A dog has a dog house shaped like a regular hexagon with a base that measures $2$ yards on each side. The dog is tethered to one of the angles with a $4$ yard rope.
What is the area in square yards that the dog can reach?
I have attempted this problem twice, but each time end up with outrageous answers. I know that I must calculate the area that the dog can walk first, using $4$ as the circumference(?) of the circle. Once I complete this step I get lost. All help would be greatly appreciated. Thanks!
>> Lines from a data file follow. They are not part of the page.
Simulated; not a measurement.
{"material": "NbTe₂ on Si(001)", "family": "metallic compounds on silicon and germanium", "design": {"semiconductor": "Si", "face": "(001)", "contact": "NbTe2"}, "name": "NbTe₂ on Si(001)", "semiconductor": "Si", "semiconductor_face": "(001)", "contact": "NbTe2", "contact_structure": "relaxed from COD 2310357", "contact_space_group": "C2/m", "spin": "none, so any magnetic order is left out", "terminating_element": null, "segregated_element": null, "method": "Periodic cells of alternating semiconductor and contact, each with two interfaces and its own orientation of the contact, which takes the strain. The learned potential PET-MAD chose each cell's endings and arrangement. Our DFT code then relaxed all but the semiconductor's middle in r²SCAN (PAW, 480 eV). A barrier joins r²SCAN's Fermi level to the bulk's HSE06 band edges through the electrostatic potential in that middle, with spin–orbit coupling in the valence edge. It and the interface energy are means of the cell's two interfaces. The interface energy is against the bulk semiconductor and the strained contact, whose strain energy is the learned potential's, at the chemical potentials given, which are in the middle of any range that is left free, and against the pure element for any added atoms. That with no reservoir has each cell at the potentials that favour it least, of those that the two crystals allow. A relaxation has settled once its forces are under 0.12 eV/Å and the next step promises under 0.03 eV, or once they are under 0.35 eV/Å and two steps have gained under 0.03 eV.", "check_against_measurements": {"summary": "This method failed its comparison with measurements on such contacts. Against published barriers of 12 compound contacts on Si and Ge, half of them sputtered nitrides and most with one reading, it was 0.30 eV off (root mean square). The difference between two contacts was 0.36 eV off, which is worse than the 0.26 eV of predicting none, and had the right sign in only 7 of 18 pairs that differ by 0.2 eV or more. Three of the nitrides, including the worst miss, had an amorphous layer at the interface, which the calculation lacks, but it fails without them too. SiGe and interface energies are unchecked. So these values are this method's, and aren't known to be a real contact's.", "properties": {}}, "notes": ["every interface is clean and at 0 K; the search lets the outer 3 to 4 Å of each crystal mix, which for a reactive metal can take up most or all of the contact, as that may be only 11 Å thick", "the search is short and can miss the lowest arrangement, and the barriers have no image lowering or band bending", "the k-mesh is shifted to leave out the zone's centre, so states at a band's very edge aren't sampled; a negative barrier means that the Fermi level lies in the band, and its size is rough", "VASP supplied the band edges' small steps from the k-mesh to the true extrema, and the spin–orbit shift"], "electron_barrier_eV": 0.43, "hole_barrier_eV": 0.69, "hse06_band_gap_eV": 1.12, "interface_energy_J_per_m2": 0.96, "interface_energy_with_no_reservoir_J_per_m2": 1.13, "values_are": "means over the cells", "cells_without_a_result": 0, "barrier_standard_error_eV": 0.1, "barrier_standard_error_is": "from the 0.14 eV by which such a contact's cells usually scatter", "chemical_potentials_against_the_elements_eV": {"Si": 0.0, "Nb": -0.81, "Te": -0.4}, "cells": [{"contact_face": "(001)", "contact_strains_percent": [4.1, 1.9], "area_angstrom2": 118.4, "formula": "Nb25Si144Te56", "electron_barrier_eV": 0.41, "hole_barrier_eV": 0.7, "interface_energy_J_per_m2": 0.95, "k_mesh": [4, 2, 1], "largest_force_eV_per_angstrom": 0.118, "relaxation_settled": true, "thickest_mixed_layer_angstrom": 0.0, "contact_atoms": 81, "contact_atoms_over_3.6_angstrom_from_the_semiconductors": 60, "structure_from_the_learned_potential": {"lattice_angstrom": [[7.693, 0.0, 0.0], [0.0, 15.386, 0.0], [-1.873, -3.445, 44.953]], "species": ["Te", "Te", "Te", "Te", "Nb", "Nb", "Nb", "Nb", "Nb", "Nb", "Nb", "Nb", "Te", "Te", "Te", "Te", "Te", "Te", "Te", "Te", "Si", "Si", "Si", "Si", "Si", "Si", "Si", "Si", "Si", "Si", "Si", "Si", "Si", "Si", "Si", "Si", "Si", "Si", "Si", "Si", "Si", "Si", "Si", "Si", "Si", "Si", "Si", "Si", "Si", "Si", "Si", "Si", "Si", "Si", "Si", "Si", "Si", "Si", "Si", "Si", "Si", "Si", "Si", "Si", "Si", "Si", "Si", "Si", "Si", "Si", "Si", "Si", "Si", "Si", "Si", "Si", "Si", "Si", "Si", "Si", "Si", "Si", "Si", "Si", "Si", "Si", "Si", "Si", "Si", "Si", "Si", "Si", "Si", "Si", "Si", "Si", "Si", "Si", "Si", "Si", "Si", "Si", "Si", "Si", "Si", "Si", "Si", "Si", "Si", "Si", "Si", "Si", "Si", "Si", "Si", "Si", "Si", "Si", "Si", "Si", "Si", "Si", "Si", "Si", "Si", "Si", "Si", "Si", "Si", "Si", "Si", "Si", "Si", "Si", "Si", "Si", "Si", "Si", "Si", "Si", "Si", "Si", "Si", "Si", "Si", "Si", "Si", "Si", "Si", "Si", "Si", "Si", "Si", "Si", "Si", "Si", "Si", "Si", "Si", "Si", "Si", "Si", "Si", "Si", "Te", "Te", "Te", "Te", "Te", "Te", "Te", "Te", "Nb", "Nb", "Nb", "Nb", "Nb", "Te", "Te", "Te", "Te", "Te", "Te", "Te", "Te", "Te", "Te", "Te", "Te", "Te", "Te", "Te", "Te", "Nb", "Nb", "Nb", "Nb", "Te", "Te", "Te", "Te", "Nb", "Nb", "Nb", "Nb", "Te", "Te", "Te", "Te", "Nb", "Nb", "Nb", "Nb", "Te", "Te", "Te", "Te", "Te", "Te", "Te", "Te", "Te", "Te", "Te", "Te"], "cartesian_positions_angstrom": [[0.747, 8.963, -18.037], [2.984, 1.402, -17.995], [6.793, 1.299, -17.945], [4.644, 9.155, -17.922], [0.965, 3.312, -17.702], [2.524, 11.024, -17.662], [4.966, 3.376, -17.681], [6.671, 11.073, -17.661], [0.712, 9.845, -15.431], [3.09, 2.138, -15.378], [5.157, 9.831, -15.266], [6.323, 2.126, -15.274], [4.755, 15.247, -15.1], [6.71, 7.56, -15.102], [2.836, 7.895, -15.097], [0.962, 0.187, -15.099], [4.642, 4.423, -15.178], [6.834, 12.127, -15.15], [2.942, 11.781, -15.082], [0.828, 4.076, -15.125], [5.738, 0.716, -12.854], [5.796, 8.402, -12.838], [5.873, 3.198, -12.899], [5.665, 10.877, -12.886], [1.859, 0.71, -12.798], [2.002, 8.413, -12.783], [2.038, 3.105, -12.87], [1.83, 10.804, -12.838], [3.812, 0.124, -11.6], [0.042, 7.824, -11.601], [3.938, 3.743, -11.609], [7.635, 0.106, -11.56], [7.607, 11.441, -11.608], [3.905, 7.789, -11.542], [3.774, 11.429, -11.572], [0.087, 3.735, -11.599], [3.821, 13.469, -10.348], [0.037, 5.773, -10.36], [7.663, 13.454, -10.337], [3.881, 5.75, -10.33], [3.797, 1.935, -10.103], [0.055, 9.632, -10.101], [7.639, 1.934, -10.089], [3.909, 9.621, -10.075], [1.903, 13.465, -8.938], [5.806, 5.766, -8.938], [5.745, 13.461, -8.934], [1.946, 5.771, -8.937], [1.883, 1.929, -8.765], [5.725, 1.934, -8.762], [1.967, 9.624, -8.76], [5.825, 9.627, -8.754], [1.938, 11.582, -7.485], [1.911, 3.886, -7.488], [5.762, 3.887, -7.482], [5.784, 11.582, -7.479], [5.75, 15.353, -7.491], [5.795, 7.657, -7.491], [1.904, 15.352, -7.491], [1.944, 7.659, -7.49], [3.857, 11.556, -6.121], [3.831, -0.016, -6.125], [3.837, 3.864, -6.124], [3.865, 7.677, -6.127], [0.014, 11.558, -6.121], [-0.016, -0.015, -6.126], [-0.007, 3.862, -6.121], [0.018, 7.676, -6.124], [3.846, 13.462, -4.76], [3.846, 1.923, -4.76], [3.846, 5.77, -4.76], [3.846, 9.616, -4.76], [0.0, 13.462, -4.76], [0.0, 1.923, -4.76], [0.0, 5.77, -4.76], [0.0, 9.616, -4.76], [5.77, 9.616, -3.4], [5.77, 13.462, -3.4], [5.77, 1.923, -3.4], [5.77, 5.77, -3.4], [1.923, 9.616, -3.4], [1.923, 13.462, -3.4], [1.923, 1.923, -3.4], [1.923, 5.77, -3.4], [5.77, 11.539, -2.04], [5.77, 15.386, -2.04], [5.77, 3.846, -2.04], [5.77, 7.693, -2.04], [1.923, 11.539, -2.04], [1.923, 15.386, -2.04], [1.923, 3.846, -2.04], [1.923, 7.693, -2.04], [0.0, 7.693, -0.68], [0.0, 11.539, -0.68], [0.0, 0.0, -0.68], [0.0, 3.846, -0.68], [3.846, 7.693, -0.68], [3.846, 11.539, -0.68], [3.846, 0.0, -0.68], [3.846, 3.846, -0.68], [0.0, 9.616, 0.68], [0.0, 13.462, 0.68], [0.0, 1.923, 0.68], [0.0, 5.77, 0.68], [3.846, 9.616, 0.68], [3.846, 13.462, 0.68], [3.846, 1.923, 0.68], [3.846, 5.77, 0.68], [1.923, 5.77, 2.04], [1.923, 9.616, 2.04], [1.923, 13.462, 2.04], [1.923, 1.923, 2.04], [5.77, 5.77, 2.04], [5.77, 9.616, 2.04], [5.77, 13.462, 2.04], [5.77, 1.923, 2.04], [1.923, 7.693, 3.4], [1.923, 11.539, 3.4], [1.923, 15.386, 3.4], [1.923, 3.846, 3.4], [5.77, 7.693, 3.4], [5.77, 11.539, 3.4], [5.77, 15.386, 3.4], [5.77, 3.846, 3.4], [3.846, 3.846, 4.76], [3.846, 7.693, 4.76], [3.846, 11.539, 4.76], [3.846, 0.0, 4.76], [0.0, 3.846, 4.76], [0.0, 7.693, 4.76], [0.0, 11.539, 4.76], [0.0, 0.0, 4.76], [3.78, 5.764, 6.055], [3.855, 9.625, 6.19], [3.916, 13.46, 6.069], [3.853, 1.926, 6.191], [7.61, 5.764, 6.06], [7.694, 9.62, 6.187], [7.745, 13.457, 6.057], [-0.008, 1.93, 6.19], [1.841, 5.752, 7.361], [5.678, 5.758, 7.397], [1.986, 13.43, 7.366], [5.853, 13.463, 7.41], [1.928, 9.63, 7.598], [5.78, 9.627, 7.612], [1.921, 1.93, 7.591], [5.769, 1.943, 7.627], [1.838, 3.944, 8.868], [5.687, 3.954, 8.921], [1.859, 7.589, 8.809], [5.709, 7.597, 8.856], [5.869, 11.64, 8.906], [2.003, 11.637, 8.896], [1.988, 15.274, 8.804], [5.869, 15.307, 8.891], [7.615, 4.599, 10.112], [3.72, 4.594, 10.129], [7.637, 6.974, 10.046], [3.752, 6.98, 10.065], [3.954, 12.256, 10.122], [0.114, 12.287, 10.157], [3.918, 14.626, 10.003], [0.127, 14.674, 10.109], [7.185, 3.952, 12.536], [3.249, 3.9, 12.537], [4.323, 11.582, 12.546], [0.412, 11.566, 12.572], [7.176, 7.818, 12.377], [3.171, 7.853, 12.359], [3.72, 0.066, 12.392], [0.759, 0.132, 12.49], [5.175, 5.936, 13.009], [4.146, 13.564, 14.562], [0.603, 13.521, 14.613], [2.981, 5.924, 14.78], [7.406, 5.944, 14.741], [6.232, 11.728, 15.511], [1.314, 3.821, 15.555], [2.439, 11.604, 15.579], [5.192, 4.107, 15.394], [5.192, 7.714, 15.146], [6.238, 15.425, 14.853], [2.369, 15.519, 15.411], [1.372, 8.049, 15.307], [7.06, 6.114, 17.69], [0.574, 13.596, 17.609], 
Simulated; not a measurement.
{"formula": "Ca2CuZn2P3", "space_group": "P6_3/mmc", "property": "Bader charges", "method": {"name": "r²SCAN, with Bader's analysis of the density", "program": "our DFT code", "known_error": "In our tests on over 100 crystals, our DFT code's and VASP's mean charges of an element differed by 0.01 e in the median, and by about 0.3 e at most, in perchlorates, where our DFT code's match a calculation with all the electrons."}, "notes": ["A Bader charge is not an oxidation state: in a salt it's usually smaller, and in an alloy it also counts how the atoms share the space.", "Our own script averages the atoms' charges, and gives any maximum of the density on a bond between two like atoms of a non-metal or metalloid to those atoms."], "caution": "The crystal's structure or ground state is in some doubt; see the notes after the results.", "values": {"mean_charges_e": {"Ca": 1.44, "Cu": -0.08, "Zn": 0.63, "P": -1.36}, "mean_basin_volumes_Å3": {"Ca": 13.2, "Cu": 15.8, "Zn": 14.0, "P": 26.5}}, "structure": {"cell": {"a": 4.014, "c": 21.466}, "sites": [["Ca", "4e", 0, 0, 0.1586], ["Cu", "2c", "1/3", "2/3", 0.25], ["Zn", "4f", "1/3", "2/3", 0.5425], ["P", "2d", "1/3", "2/3", 0.75], ["P", "4f", "1/3", "2/3", 0.075]], "relaxed_in": "r²SCAN", "starting_structure": "a measured one from the Crystallography Open Database"}, "ground_state": {"method": "r²SCAN", "program": "our DFT code", "energy_above_hull_meV_per_atom": 0, "magnetic_order": "none"}, "notes_on_the_results": {"notes": ["The remaining notes are on the crystal's structure and ground state.", "In r²SCAN, a gap as narrow as this crystal's is often half the real one, or less."]}, "run_times": {"this_property": ["Our DFT code, r²SCAN single point with Bader charges (16 atoms, 162 k-points): 12 s on 4 vCPUs (AMD EPYC)."]}}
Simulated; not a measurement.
{"formula": "Sr3Cu2In4", "space_group": "C2/m", "property": "optical response and colour of a metal", "method": {"name": "r²SCAN", "program": "dft", "known_error": "In our tests on 21 metals, its reflectance near 633 nm missed the measured one by 4 percentage points in the median, but by 19 to 28 in copper, TiN and AuAl₂, and in an earlier test by 38 in VN."}, "notes": ["The spectrum is that of independent particles, without local fields or spin–orbit coupling. The free electrons' damping isn't calculated, but taken as 0.1 eV. The transitions between bands are smeared by 0.1 eV, and their lifetimes, which would smooth peaks and dips, are left out.", "A reflectance is a flat surface's at normal incidence, and the colour is that of its mirror reflection in daylight. They and ε are means over polarisations. The film is free-standing and has that mean ε, and the sunlight is AM1.5G. The sphere is far smaller than the wavelength, and a value for a range is a mean over photon energy. The dip is the lowest clear local minimum from 390 to 750 nm, and its place is only rough.", "r²SCAN puts the filled d bands of Cu too high, so any transitions from them begin too low, in a true metal by some tenths of an eV.", "The lowest plasmon is taken as the first energy at which ε₁ rises through zero with an ε₂ under 2, or under 5 if that zero is sharp. The strongest peak of energy loss can lie far higher. Over 8 eV ε₁ often grazes zero, so the plasmon can be many eV wide, and another zero could have counted. Its energy hasn't been tested against measurement."], "values": {"unscreened_plasma_energy_of_free_electrons_eV": 3.27, "least_unscreened_plasma_energy_over_polarisations_eV": 2.33, "polarisation_of_plasmon_and_onset": "in the direction in which the crystal conducts best", "lowest_plasmon_eV": 10.86, "interband_onset_eV": null, "reflectance_percent": {"450 nm": 45, "550 nm": 61, "633 nm": 65, "650 nm": 65}, "permittivity_at_633_nm": {"ε1": -10, "ε2": 16}, "dip_in_reflectance": {"wavelength_nm": 410, "reflectance_percent": 42}, "interband_ε2": {"0.5 eV": 45, "0.75 eV": 25, "1 eV": 21, "1.25 eV": 29, "1.5 eV": 36, "2 eV": 15, "3 eV": 8.8, "5 eV": 3.9}, "plasmonic_quality_−ε1/ε2_at_633_nm": 0.63, "colour_CIELAB": {"L*": 82, "a*": -1, "b*": 15, "C*": 15}, "sunlight_absorbed_by_an_opaque_piece_percent": 41, "daylight_through_a_10_nm_film_percent": 34, "width_of_hyperbolic_range_eV": 0.0, "absorption_of_a_small_sphere_in_water_um2_per_um3": {"400 to 700 nm": 25, "700 to 1350 nm": 4.7}, "mean_interband_ε2_from_800_to_2500_nm": 29}, "structure": {"cell": {"a": 11.648, "b": 4.754, "c": 9.454, "beta": 110.64}, "sites": [["Sr", "2a", 0, 0, 0], ["Sr", "4i", 0.3195, 0, 0.3604], ["Cu", "4i", 0.4044, 0, 0.7334], ["In", "4i", 0.0238, 0, 0.3542], ["In", "4i", 0.2611, 0, 0.9125]], "relaxed_in": "r²SCAN", "starting_structure": "a calculated one from the Alexandria database"}, "ground_state": {"method": "r²SCAN", "program": "dft", "energy_above_hull_meV_per_atom": 66, "magnetic_order": "none"}, "notes_on_the_results": {"notes": ["The free electrons' plasma energy is 3.27 eV (4.0 along b, 3.2 nearly perpendicular to the ab plane and 2.3 at 9° from a). The plasmon is given for light polarised in the direction in which the crystal conducts best. That polarisation's ε₁ first rises through zero at 1.03 eV, but with an ε₂ of 18 that is too damped to count as a plasmon. The lowest zero that is sharp, or has little loss, is the plasmon at 10.86 eV.", "Up to 8 eV, the mean ε₂ of the transitions between bands has local peaks of 37 at 1.4 eV and 10 at 3.3 eV. For light polarised in the direction in which the crystal conducts best, the ε₂ of the transitions between bands is already over 1 at 0.3 eV, the lowest energy that is looked at, so no onset is given. A clear window, in which it stays under 1 just above the plasmon, is looked for only where the plasmon lies under 5 eV.", "At 633 nm, by axis, ε is −14 + 17i nearly perpendicular to the bc plane, −11 + 16i along b and −5.9 + 16i at 4° from c. Depending on the polarisation, the reflectance runs from 59 to 71%, a contrast of 12 points.", "The absorption of a small sphere of it in water has no strong, clear peak between 0.5 and 5 eV, but rises to 129 μm² per μm³ by 5 eV. The sphere's plasmon needs ε₁ near −3.5 and a small ε₂.", "From 0.37 eV to 1.19 eV, ε₁ is negative for one polarisation and positive for another, and that is the widest of several such stretches. But to count as hyperbolic it has to be larger in size than ε₂ in both, and no such range is 0.05 eV wide. Within that stretch it comes nearest at 0.82 eV, where ε is −14 + 23i along b and 15 + 26i perpendicular to the bc plane."]}, "run_times": {"this_property": ["r²SCAN single point with independent-particle optics (9 atoms, 240 k-points, 120-point k-mesh for the optics, 144 bands, k·p interpolation between the k-points): 2.1 min on 4 vCPUs (AMD EPYC)."]}}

According to the sketch the OP provides, I shall interpret the problem as the leash will trace out a circle of radius $4$ until it hits one side of the doghouse.
The side length of the doghouse is denoted as $\ell = 2$.
For visual clarify, the diagram below shows only the upper half of the "grazing" region.
\begin{align} \text{total area} &= \text{twice of}~\Bigl(\text{one third large disc (green)} + \text{one sixth small disc (purple)} \Bigr) \\ &= 2 \left( \frac13 \pi R^2 + \frac16 \pi r^2\right) \qquad \text{, with}~R = 4 ~~,~~ r = R-\ell = 2 \\ &=2 \pi \left( \frac{16}3 + \frac46 \right) \\ &= 12 \pi \end{align} To see that the discs are a third and a sixth, simply note that the doghouse is hexagonal and the relevant angles are $2\pi/3$ and $\pi/3$, respectively. There's not a third disc because $r - \ell = 0$.